The process of preparing a sample plan for optical and resist model calibration has always been tedious. Not only
because it is required to accurately represent full chip designs with countless combinations of widths, spaces and
environments, but also because of the constraints imposed by metrology which may result in limiting the number of
structures to be measured. Also, there are other limits on the types of these structures, and this is mainly due to the
accuracy variation across different types of geometries. For instance, pitch measurements are normally more accurate
than corner rounding. Thus, only certain geometrical shapes are mostly considered to create a sample plan. In addition,
the time factor is becoming very crucial as we migrate from a technology node to another due to the increase in the
number of development and production nodes, and the process is getting more complicated if process window aware
models are to be developed in a reasonable time frame, thus there is a need for reliable methods to choose sample plans
which also help reduce cycle time.
In this context, an automated flow is proposed for sample plan creation.
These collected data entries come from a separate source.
DFT results

B20 MnSi (P213) by PBE => net magnetic moment 0.5 μB/atom; vs experimental value: saturation moment per atom 0.2 μB (below Curie temperature)
Tl2Lu2CdTe5 (P3m1) by PBE => net magnetic moment 0.0 μB/atom
nickel digermanide (NiGe2) (Fm-3m) by r²SCAN => bulk modulus 122 GPa
Na3Tm5Ag2Te10 (P-3m1) by HSEsol => volume 29 Å³/atom
cubic perovskite TlMnCl3 (Pm-3m) by PBE => theoretical band gap 2.5 eV
SiPH6Br (R3) by r2SCAN+D4 => formation energy -0.1 eV/atom
FrRbHfF6 (P63mc) by r²SCAN => volume 20 Å³/atom
K2Ag4O3 (Imma) by r²SCAN => formation energy -0.6 eV/atom
CaMn2SbN (Cmcm) by r²SCAN => theoretical band gap 0.2 eV
SeOCl2 (P-1) by r2SCAN+D4 => net magnetic moment 0.0 μB/atom
SrTcRhSi2 (P4/nmm), nonmagnetic calculation by r²SCAN => density 6.26 g/cm³, cohesive energy 5.26 eV/atom, states at Fermi level 0.675 per eV per atom
SrAg2Sn2 (I4/mmm) by PBE => net magnetic moment 0.0 μB/atom
ZnFe3O4 (C2/c) by r2SCAN+U => volume 10 Å³/atom
Fe3Co2 (I4/mmm) by r²SCAN => density 8.25 g/cm³, energy above competing phases 4 meV/atom, cohesive energy 4.88 eV/atom, states at Fermi level 0.34 per eV per atom
Ba3SrBi2O9 (P-3m1) by r²SCAN => mass that the first step gives off as O2 1.1 %
GeSb4Te4 (P-3m1) by PBE => formation energy -0.1 eV/atom
Ba3BAs3 (P63/m) by r2SCAN+rVV10 => net magnetic moment 0.0 μB/atom
Co2Mn3F10 (C2/m) by r2SCAN+U => volume 12 Å³/atom
Cs2CuNbSe4 (Fddd) by PBE => formation energy -1.0 eV/atom
SrMnGe (Amm2) by LDA => twist of the spin spiral, by the generalised Bloch theorem 0 ° per nm
Ba3Ge15Si8 (P42/mmc) by r²SCAN => density 4.69 g/cm³, energy above competing phases 137 meV/atom, cohesive energy 3.99 eV/atom, states at Fermi level 0.68 per eV per atom
δ-NiIn (Pm-3m) by r²SCAN => bulk modulus 137 GPa
CeSnSe4 (Imm2) by r2SCAN+rVV10 => net magnetic moment 0.0 μB/atom
Cs2V5O13 (I4mm) by r²SCAN => largest atomic moment 0.53 μB, magnetisation 0.00 T, lead of parallel spins over the best other order -12 meV per magnetic atom
CaNiO2 (R-3m) by r2SCAN+U => largest atomic moment 1.70 μB, magnetisation 0.00 T, lead of parallel spins over the best other order -1 meV per magnetic atom
EuIr2P2 (I4/mmm) by r²SCAN => largest atomic moment 6.85 μB, magnetisation 0.00 T, size of the spin polarisation at Fermi level 0.0 %, lead of parallel spins over the best other order -28 meV per magnetic atom
IrOF2 (C2/c) by r²SCAN (remark: the magnetic order is undecided) => net magnetic moment 0.0 μB/atom
delafossite copper scandium oxide (R-3m) by PBE => volume 13 Å³/atom; vs experimental value: volume 12.75 Å³/atom (diffraction)
Cs2LuInBr6 (P21/c) by r2SCAN+rVV10 => net magnetic moment 0.0 μB/atom
KMgP (P4/nmm) by PBE => volume 25 Å³/atom
Tl3MnFeSe4 (P1) by r²SCAN => formation energy -0.6 eV/atom
OsBeSi (Fdd2) by r²SCAN => formation energy -0.5 eV/atom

Once the illumination and film stack are defined,
all the errors in the input data are fixed and sites are centered. Then, bad sites are excluded. Afterwards, the clean data
are reduced based on geometrical resemblance. Also, an editable database of measurement-reliable and critical structures
are provided, and their percentage in the final sample plan as well as the total number of 1D/2D samples can be
predefined. It has the advantage of eliminating manual selection or filtering techniques, and it provides powerful tools
for customizing the final plan, and the time needed to generate these plans is greatly reduced.